Please print the entries below exactly, from the line with "experiment: Si (Fd-3m): ionisation" through the line with "average surface energy", including both of those lines and leaving out all others.

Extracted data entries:
※

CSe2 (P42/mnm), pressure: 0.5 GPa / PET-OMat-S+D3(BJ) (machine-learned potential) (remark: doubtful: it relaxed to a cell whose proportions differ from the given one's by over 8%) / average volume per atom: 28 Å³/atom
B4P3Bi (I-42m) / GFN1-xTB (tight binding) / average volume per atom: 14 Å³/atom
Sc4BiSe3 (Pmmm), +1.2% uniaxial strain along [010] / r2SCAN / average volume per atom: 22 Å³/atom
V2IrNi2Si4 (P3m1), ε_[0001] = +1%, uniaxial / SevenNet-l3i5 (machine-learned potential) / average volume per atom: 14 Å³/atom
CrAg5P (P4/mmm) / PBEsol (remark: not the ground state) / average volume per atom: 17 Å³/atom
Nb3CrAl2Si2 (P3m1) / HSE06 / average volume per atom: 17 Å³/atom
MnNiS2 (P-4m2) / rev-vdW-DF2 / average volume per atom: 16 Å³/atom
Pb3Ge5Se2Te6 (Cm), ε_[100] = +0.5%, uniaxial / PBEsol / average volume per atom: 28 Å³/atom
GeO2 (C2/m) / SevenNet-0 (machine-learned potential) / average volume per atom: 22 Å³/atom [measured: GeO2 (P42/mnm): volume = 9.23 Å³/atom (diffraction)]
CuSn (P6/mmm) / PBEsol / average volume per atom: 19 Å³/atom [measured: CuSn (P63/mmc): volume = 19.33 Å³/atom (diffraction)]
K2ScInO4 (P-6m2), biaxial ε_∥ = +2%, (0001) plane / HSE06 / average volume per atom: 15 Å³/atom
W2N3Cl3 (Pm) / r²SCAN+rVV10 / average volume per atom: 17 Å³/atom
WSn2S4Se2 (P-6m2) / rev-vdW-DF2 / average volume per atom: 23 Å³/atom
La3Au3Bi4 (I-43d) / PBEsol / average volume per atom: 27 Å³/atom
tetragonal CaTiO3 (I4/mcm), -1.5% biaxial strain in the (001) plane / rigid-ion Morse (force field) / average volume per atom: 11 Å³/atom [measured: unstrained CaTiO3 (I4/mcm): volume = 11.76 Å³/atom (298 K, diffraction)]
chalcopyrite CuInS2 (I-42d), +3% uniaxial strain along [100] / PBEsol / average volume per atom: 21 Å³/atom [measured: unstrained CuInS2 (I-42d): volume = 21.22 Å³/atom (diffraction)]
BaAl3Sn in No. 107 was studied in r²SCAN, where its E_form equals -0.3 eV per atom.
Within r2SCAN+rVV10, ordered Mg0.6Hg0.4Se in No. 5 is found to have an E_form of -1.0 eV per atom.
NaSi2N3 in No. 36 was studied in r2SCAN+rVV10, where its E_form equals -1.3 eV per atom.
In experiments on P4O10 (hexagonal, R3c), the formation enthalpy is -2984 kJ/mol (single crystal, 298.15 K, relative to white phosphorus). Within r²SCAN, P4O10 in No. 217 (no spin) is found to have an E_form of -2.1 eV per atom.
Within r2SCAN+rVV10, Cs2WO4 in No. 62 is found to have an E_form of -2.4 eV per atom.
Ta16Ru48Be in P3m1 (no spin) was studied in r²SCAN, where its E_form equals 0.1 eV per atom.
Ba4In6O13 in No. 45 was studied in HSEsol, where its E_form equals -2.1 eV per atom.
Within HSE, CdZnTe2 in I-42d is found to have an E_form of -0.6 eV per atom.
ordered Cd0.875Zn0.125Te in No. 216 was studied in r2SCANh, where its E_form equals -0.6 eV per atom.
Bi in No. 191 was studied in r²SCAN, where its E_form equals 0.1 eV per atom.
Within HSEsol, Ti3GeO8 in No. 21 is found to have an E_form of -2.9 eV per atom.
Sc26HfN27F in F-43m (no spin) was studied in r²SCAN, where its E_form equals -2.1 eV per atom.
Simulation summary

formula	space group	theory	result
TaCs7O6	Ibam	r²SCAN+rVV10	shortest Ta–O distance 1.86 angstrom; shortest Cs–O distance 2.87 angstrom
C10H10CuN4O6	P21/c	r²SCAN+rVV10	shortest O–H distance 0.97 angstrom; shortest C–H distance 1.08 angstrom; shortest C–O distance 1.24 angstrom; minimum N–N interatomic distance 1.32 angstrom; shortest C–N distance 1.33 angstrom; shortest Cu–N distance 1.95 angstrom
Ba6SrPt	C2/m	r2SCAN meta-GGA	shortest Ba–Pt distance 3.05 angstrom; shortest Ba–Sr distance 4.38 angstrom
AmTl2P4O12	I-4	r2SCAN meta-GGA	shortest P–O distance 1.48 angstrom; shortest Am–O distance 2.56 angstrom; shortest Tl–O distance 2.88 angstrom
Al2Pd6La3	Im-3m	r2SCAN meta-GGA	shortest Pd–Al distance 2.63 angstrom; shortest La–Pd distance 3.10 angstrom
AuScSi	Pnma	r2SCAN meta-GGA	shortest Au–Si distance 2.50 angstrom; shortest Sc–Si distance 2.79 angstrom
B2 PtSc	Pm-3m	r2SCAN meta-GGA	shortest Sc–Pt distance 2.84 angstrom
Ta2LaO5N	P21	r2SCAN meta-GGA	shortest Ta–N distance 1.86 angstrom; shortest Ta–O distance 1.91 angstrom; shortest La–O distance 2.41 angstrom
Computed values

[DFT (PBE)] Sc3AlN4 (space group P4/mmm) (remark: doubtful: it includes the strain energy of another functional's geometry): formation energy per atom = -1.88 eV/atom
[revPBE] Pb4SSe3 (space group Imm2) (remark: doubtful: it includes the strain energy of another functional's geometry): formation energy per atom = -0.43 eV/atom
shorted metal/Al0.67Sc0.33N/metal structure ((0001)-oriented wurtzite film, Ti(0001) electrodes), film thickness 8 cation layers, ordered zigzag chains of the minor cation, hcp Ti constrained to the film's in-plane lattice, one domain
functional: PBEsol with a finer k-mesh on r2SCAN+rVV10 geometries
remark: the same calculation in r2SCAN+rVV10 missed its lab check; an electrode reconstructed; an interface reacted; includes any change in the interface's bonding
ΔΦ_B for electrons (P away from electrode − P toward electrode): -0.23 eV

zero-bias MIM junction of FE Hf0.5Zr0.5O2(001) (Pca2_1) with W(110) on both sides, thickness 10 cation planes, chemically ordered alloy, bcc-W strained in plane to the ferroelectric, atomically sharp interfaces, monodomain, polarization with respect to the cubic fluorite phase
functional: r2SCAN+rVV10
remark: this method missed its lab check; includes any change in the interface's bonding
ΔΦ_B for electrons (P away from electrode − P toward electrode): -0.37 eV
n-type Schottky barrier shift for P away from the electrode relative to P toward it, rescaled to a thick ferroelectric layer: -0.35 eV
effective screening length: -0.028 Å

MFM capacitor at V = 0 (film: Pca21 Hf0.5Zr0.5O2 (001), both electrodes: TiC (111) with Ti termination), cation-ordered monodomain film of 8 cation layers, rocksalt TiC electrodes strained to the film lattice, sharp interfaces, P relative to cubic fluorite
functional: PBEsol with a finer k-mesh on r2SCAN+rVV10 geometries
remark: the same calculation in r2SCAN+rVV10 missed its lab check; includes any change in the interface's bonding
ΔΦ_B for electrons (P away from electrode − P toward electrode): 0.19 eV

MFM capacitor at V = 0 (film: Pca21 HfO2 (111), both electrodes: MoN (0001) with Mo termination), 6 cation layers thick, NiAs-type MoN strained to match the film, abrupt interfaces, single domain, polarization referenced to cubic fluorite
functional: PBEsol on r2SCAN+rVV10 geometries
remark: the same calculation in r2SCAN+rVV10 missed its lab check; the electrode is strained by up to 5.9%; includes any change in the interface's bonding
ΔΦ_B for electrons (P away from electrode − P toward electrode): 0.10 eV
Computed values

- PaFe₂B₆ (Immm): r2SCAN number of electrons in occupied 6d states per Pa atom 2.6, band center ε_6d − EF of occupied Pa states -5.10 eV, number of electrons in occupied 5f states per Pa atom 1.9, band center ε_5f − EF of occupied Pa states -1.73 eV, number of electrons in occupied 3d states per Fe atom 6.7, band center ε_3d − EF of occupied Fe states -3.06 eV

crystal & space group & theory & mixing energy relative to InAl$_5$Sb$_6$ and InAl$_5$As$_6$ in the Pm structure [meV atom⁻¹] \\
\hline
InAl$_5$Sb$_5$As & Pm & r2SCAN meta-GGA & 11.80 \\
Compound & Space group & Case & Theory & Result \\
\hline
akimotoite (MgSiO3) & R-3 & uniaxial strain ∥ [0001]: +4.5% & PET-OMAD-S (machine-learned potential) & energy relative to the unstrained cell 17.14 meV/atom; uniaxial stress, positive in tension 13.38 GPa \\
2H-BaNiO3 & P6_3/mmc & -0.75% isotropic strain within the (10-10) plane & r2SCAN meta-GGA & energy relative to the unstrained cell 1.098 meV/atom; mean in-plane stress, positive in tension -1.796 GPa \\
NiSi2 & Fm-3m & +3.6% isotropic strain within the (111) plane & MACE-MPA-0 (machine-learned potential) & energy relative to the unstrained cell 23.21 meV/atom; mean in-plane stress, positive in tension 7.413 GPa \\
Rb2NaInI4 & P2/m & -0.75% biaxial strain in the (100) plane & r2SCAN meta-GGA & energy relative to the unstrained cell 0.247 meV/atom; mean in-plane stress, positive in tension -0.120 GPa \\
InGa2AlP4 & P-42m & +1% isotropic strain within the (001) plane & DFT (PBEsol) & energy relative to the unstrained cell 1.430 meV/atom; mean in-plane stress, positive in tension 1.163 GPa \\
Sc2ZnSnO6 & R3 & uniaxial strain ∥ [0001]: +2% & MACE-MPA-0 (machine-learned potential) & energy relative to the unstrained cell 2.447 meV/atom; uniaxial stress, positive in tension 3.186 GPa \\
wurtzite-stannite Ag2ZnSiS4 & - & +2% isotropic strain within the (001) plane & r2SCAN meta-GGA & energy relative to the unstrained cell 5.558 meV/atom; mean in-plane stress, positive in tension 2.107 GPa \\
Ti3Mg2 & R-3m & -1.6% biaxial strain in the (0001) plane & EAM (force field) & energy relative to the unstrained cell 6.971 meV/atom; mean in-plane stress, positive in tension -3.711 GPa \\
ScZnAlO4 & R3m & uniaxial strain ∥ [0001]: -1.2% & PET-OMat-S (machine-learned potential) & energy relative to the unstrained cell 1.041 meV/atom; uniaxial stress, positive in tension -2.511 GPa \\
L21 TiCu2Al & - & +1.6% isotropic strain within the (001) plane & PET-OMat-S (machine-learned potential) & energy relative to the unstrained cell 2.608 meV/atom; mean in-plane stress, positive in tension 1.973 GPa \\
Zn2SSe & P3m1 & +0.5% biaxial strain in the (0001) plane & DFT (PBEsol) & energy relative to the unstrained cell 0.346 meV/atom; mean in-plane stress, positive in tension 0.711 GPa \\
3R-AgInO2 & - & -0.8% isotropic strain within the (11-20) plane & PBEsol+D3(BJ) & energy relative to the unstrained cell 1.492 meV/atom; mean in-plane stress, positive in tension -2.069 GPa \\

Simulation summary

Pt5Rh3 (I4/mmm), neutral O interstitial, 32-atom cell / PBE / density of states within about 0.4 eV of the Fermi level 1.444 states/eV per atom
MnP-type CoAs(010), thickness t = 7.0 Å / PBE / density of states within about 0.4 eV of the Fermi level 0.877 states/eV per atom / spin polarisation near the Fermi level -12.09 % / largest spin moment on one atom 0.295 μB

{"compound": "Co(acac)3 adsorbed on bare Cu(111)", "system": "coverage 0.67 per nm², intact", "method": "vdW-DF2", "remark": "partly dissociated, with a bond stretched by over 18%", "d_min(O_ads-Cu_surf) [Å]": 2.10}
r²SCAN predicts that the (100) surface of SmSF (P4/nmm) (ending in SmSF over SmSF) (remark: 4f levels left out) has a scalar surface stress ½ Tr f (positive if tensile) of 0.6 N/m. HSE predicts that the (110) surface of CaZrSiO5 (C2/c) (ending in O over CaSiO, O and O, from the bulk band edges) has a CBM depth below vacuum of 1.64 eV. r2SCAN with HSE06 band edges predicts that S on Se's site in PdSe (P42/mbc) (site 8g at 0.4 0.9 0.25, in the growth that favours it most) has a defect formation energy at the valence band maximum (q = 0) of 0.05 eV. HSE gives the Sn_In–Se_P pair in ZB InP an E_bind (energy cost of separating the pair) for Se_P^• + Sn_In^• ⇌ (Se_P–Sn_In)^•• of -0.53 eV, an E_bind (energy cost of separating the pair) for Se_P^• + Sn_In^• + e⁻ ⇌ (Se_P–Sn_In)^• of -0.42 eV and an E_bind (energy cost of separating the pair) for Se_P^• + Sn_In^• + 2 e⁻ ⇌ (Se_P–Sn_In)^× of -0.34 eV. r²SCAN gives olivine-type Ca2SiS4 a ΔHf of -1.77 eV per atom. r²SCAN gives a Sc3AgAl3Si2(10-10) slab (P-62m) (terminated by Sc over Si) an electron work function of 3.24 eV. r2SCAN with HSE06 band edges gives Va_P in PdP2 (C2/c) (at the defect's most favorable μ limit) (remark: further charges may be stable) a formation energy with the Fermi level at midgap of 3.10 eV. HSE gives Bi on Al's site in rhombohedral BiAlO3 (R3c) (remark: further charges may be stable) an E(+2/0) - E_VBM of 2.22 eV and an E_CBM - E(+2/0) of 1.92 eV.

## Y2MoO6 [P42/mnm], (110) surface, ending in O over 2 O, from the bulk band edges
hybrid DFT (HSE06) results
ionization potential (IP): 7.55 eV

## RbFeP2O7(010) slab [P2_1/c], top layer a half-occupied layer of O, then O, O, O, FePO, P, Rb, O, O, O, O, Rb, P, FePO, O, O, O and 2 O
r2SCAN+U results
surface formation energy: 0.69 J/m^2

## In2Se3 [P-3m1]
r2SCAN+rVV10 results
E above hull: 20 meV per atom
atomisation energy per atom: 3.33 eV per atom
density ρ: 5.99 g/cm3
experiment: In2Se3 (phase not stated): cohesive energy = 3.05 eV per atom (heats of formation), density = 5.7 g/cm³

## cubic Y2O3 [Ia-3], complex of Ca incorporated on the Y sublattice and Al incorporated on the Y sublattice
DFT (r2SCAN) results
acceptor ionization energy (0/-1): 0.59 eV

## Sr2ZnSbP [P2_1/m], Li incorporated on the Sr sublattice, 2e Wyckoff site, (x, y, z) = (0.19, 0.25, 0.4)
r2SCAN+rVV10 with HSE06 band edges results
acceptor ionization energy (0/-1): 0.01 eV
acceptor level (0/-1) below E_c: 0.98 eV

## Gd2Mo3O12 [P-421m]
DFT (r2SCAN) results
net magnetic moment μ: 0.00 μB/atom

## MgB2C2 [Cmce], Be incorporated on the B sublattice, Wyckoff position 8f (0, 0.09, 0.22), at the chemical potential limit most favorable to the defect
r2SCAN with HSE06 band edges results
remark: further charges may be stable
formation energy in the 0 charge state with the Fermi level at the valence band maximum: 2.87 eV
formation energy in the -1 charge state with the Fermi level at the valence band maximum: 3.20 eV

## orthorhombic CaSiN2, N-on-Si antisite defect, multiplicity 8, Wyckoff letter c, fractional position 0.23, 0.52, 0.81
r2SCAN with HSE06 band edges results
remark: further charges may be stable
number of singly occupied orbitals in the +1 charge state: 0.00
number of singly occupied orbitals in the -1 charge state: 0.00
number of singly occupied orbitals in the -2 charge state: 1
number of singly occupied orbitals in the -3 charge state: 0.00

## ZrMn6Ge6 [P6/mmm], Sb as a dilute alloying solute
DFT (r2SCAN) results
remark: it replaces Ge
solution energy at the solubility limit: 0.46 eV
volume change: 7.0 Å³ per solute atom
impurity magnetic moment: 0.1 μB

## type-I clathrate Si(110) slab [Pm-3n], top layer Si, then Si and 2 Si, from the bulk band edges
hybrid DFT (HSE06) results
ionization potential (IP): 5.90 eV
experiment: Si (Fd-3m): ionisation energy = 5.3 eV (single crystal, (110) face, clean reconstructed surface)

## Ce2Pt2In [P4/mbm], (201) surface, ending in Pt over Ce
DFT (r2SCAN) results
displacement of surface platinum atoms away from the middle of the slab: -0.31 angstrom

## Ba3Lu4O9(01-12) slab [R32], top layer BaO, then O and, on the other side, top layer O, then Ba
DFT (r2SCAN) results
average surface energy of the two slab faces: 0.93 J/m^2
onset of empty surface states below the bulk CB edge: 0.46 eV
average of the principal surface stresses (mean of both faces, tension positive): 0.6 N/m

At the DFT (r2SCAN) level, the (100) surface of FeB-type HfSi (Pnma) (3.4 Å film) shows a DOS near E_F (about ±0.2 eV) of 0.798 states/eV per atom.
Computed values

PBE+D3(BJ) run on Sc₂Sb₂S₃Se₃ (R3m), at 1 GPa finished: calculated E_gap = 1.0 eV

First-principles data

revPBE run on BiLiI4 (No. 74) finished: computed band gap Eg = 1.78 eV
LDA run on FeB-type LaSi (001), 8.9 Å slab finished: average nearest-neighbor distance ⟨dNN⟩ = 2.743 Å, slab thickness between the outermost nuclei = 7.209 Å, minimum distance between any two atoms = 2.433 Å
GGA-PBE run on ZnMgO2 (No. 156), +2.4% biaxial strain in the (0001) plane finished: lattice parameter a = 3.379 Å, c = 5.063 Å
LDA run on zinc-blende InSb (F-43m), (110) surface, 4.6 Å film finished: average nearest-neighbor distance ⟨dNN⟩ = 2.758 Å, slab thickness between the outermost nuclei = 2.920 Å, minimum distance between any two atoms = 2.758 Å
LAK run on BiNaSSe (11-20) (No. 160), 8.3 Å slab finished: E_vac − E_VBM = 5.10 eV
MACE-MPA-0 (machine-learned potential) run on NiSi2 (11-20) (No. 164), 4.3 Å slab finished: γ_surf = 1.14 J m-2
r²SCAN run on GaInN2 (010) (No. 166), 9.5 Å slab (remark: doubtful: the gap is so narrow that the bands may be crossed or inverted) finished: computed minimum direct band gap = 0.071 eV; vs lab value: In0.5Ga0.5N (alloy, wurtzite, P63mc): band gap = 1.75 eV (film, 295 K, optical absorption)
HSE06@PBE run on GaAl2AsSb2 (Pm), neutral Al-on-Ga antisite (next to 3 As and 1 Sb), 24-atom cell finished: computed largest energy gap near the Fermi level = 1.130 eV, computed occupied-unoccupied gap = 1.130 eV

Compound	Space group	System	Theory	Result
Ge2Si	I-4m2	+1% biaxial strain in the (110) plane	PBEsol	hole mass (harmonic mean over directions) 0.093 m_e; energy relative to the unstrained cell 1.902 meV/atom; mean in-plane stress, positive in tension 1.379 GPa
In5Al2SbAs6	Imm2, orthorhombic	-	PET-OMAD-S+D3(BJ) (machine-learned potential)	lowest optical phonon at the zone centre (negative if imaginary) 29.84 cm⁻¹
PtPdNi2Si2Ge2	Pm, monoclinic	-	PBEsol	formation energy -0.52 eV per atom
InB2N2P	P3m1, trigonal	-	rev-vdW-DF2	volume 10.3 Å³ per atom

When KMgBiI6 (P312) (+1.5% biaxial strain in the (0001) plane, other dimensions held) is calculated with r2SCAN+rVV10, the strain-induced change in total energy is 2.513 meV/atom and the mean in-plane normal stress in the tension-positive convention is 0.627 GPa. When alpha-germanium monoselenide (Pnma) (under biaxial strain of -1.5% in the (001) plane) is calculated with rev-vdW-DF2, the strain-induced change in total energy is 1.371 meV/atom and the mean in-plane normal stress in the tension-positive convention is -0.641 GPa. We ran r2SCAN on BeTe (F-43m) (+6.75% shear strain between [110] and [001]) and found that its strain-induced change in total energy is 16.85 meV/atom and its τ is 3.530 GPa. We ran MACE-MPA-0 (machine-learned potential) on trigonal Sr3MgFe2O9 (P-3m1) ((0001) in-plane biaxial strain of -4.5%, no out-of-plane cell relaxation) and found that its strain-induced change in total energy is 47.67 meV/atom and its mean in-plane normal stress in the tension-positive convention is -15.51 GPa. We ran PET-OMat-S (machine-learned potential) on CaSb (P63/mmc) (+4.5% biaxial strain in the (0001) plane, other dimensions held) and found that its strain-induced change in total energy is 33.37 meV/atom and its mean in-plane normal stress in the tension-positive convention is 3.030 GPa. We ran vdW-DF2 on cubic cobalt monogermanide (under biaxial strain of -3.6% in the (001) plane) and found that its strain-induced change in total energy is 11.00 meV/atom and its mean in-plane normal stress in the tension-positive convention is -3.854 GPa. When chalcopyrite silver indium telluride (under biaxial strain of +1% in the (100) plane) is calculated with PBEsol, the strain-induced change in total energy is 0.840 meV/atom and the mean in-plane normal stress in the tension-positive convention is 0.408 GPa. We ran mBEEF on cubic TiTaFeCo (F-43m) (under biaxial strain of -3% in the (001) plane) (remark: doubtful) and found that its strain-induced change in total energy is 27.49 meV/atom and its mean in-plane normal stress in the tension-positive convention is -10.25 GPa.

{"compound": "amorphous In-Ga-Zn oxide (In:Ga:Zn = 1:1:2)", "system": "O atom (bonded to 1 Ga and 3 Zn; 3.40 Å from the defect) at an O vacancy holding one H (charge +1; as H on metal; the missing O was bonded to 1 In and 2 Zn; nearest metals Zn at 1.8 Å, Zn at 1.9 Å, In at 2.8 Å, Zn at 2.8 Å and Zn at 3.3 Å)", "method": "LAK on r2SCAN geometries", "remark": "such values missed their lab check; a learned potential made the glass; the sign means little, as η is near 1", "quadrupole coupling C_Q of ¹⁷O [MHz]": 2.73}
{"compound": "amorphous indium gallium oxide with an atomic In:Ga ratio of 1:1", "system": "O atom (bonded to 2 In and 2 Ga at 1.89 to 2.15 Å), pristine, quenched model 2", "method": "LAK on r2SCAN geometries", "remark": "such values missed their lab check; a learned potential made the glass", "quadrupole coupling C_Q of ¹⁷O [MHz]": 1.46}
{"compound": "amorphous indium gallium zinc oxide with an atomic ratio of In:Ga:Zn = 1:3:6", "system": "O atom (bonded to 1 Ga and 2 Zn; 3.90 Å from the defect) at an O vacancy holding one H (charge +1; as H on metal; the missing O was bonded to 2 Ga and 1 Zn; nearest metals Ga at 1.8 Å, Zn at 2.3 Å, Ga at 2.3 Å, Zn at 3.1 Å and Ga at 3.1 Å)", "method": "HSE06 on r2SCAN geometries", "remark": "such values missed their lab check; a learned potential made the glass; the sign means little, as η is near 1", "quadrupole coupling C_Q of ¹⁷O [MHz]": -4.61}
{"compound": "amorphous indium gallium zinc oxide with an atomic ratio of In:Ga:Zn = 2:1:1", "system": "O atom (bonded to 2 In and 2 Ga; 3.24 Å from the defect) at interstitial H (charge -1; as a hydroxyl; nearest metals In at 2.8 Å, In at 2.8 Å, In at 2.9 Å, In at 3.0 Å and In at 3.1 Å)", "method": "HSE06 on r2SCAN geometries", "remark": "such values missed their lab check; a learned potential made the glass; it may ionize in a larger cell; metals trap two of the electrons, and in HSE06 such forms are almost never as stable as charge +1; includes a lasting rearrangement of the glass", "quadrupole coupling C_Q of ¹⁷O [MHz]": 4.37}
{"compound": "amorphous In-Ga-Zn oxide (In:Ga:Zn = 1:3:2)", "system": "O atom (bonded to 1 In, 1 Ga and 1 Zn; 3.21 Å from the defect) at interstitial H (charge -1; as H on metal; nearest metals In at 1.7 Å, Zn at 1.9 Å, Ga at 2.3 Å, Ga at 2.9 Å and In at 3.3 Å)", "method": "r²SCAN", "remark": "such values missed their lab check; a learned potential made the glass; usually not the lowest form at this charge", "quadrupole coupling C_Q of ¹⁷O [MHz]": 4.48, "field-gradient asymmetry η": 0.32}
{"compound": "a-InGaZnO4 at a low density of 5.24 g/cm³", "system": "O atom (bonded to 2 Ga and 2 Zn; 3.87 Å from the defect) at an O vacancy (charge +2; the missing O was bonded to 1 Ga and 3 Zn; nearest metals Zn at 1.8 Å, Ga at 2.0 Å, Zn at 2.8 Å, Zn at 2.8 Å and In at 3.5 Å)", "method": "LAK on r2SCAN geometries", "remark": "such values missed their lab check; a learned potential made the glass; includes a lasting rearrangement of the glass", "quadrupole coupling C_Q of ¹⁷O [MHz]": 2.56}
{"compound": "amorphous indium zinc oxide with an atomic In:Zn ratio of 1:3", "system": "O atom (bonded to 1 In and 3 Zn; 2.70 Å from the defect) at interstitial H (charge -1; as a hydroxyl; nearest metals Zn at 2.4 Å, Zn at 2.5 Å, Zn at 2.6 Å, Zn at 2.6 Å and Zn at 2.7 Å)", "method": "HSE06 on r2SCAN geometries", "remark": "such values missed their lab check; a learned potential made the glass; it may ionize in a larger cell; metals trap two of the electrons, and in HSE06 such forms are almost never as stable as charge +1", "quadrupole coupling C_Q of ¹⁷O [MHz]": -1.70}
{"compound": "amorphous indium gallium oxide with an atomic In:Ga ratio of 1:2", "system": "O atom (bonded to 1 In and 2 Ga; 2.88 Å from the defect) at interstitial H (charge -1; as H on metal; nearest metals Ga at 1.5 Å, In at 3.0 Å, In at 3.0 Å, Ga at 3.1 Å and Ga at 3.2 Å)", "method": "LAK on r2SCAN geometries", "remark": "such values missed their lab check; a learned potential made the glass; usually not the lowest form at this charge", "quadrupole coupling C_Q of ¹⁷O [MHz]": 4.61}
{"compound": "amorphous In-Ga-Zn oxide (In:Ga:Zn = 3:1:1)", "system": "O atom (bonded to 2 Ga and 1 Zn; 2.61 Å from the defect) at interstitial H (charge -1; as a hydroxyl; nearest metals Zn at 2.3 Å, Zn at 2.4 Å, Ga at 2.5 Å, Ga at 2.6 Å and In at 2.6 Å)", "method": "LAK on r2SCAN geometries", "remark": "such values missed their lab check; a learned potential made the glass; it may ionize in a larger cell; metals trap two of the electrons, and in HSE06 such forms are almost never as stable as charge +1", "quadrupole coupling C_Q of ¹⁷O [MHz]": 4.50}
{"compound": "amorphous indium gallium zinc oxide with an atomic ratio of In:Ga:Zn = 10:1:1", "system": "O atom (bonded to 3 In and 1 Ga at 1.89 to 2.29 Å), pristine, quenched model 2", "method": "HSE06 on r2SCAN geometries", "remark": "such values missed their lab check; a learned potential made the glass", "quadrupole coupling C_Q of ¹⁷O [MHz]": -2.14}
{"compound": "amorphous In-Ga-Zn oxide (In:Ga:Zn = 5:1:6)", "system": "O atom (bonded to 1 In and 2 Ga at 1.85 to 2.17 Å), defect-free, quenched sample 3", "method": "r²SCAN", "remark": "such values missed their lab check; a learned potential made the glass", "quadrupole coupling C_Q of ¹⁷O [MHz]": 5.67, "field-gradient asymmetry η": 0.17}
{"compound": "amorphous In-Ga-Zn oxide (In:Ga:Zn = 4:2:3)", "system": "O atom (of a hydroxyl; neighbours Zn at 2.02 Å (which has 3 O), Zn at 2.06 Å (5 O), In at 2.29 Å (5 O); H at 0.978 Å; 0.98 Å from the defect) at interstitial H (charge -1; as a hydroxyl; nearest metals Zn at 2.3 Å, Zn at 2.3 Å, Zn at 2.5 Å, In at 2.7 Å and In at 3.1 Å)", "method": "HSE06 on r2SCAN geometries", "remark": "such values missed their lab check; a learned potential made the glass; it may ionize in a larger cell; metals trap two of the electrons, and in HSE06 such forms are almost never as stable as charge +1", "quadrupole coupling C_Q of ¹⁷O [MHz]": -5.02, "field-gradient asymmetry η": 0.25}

※

▸ EXPECTED ANSWER:
experiment: Si (Fd-3m): ionisation energy = 5.3 eV (single crystal, (110) face, clean reconstructed surface)

## Ce2Pt2In [P4/mbm], (201) surface, ending in Pt over Ce
DFT (r2SCAN) results
displacement of surface platinum atoms away from the middle of the slab: -0.31 angstrom

## Ba3Lu4O9(01-12) slab [R32], top layer BaO, then O and, on the other side, top layer O, then Ba
DFT (r2SCAN) results
average surface energy of the two slab faces: 0.93 J/m^2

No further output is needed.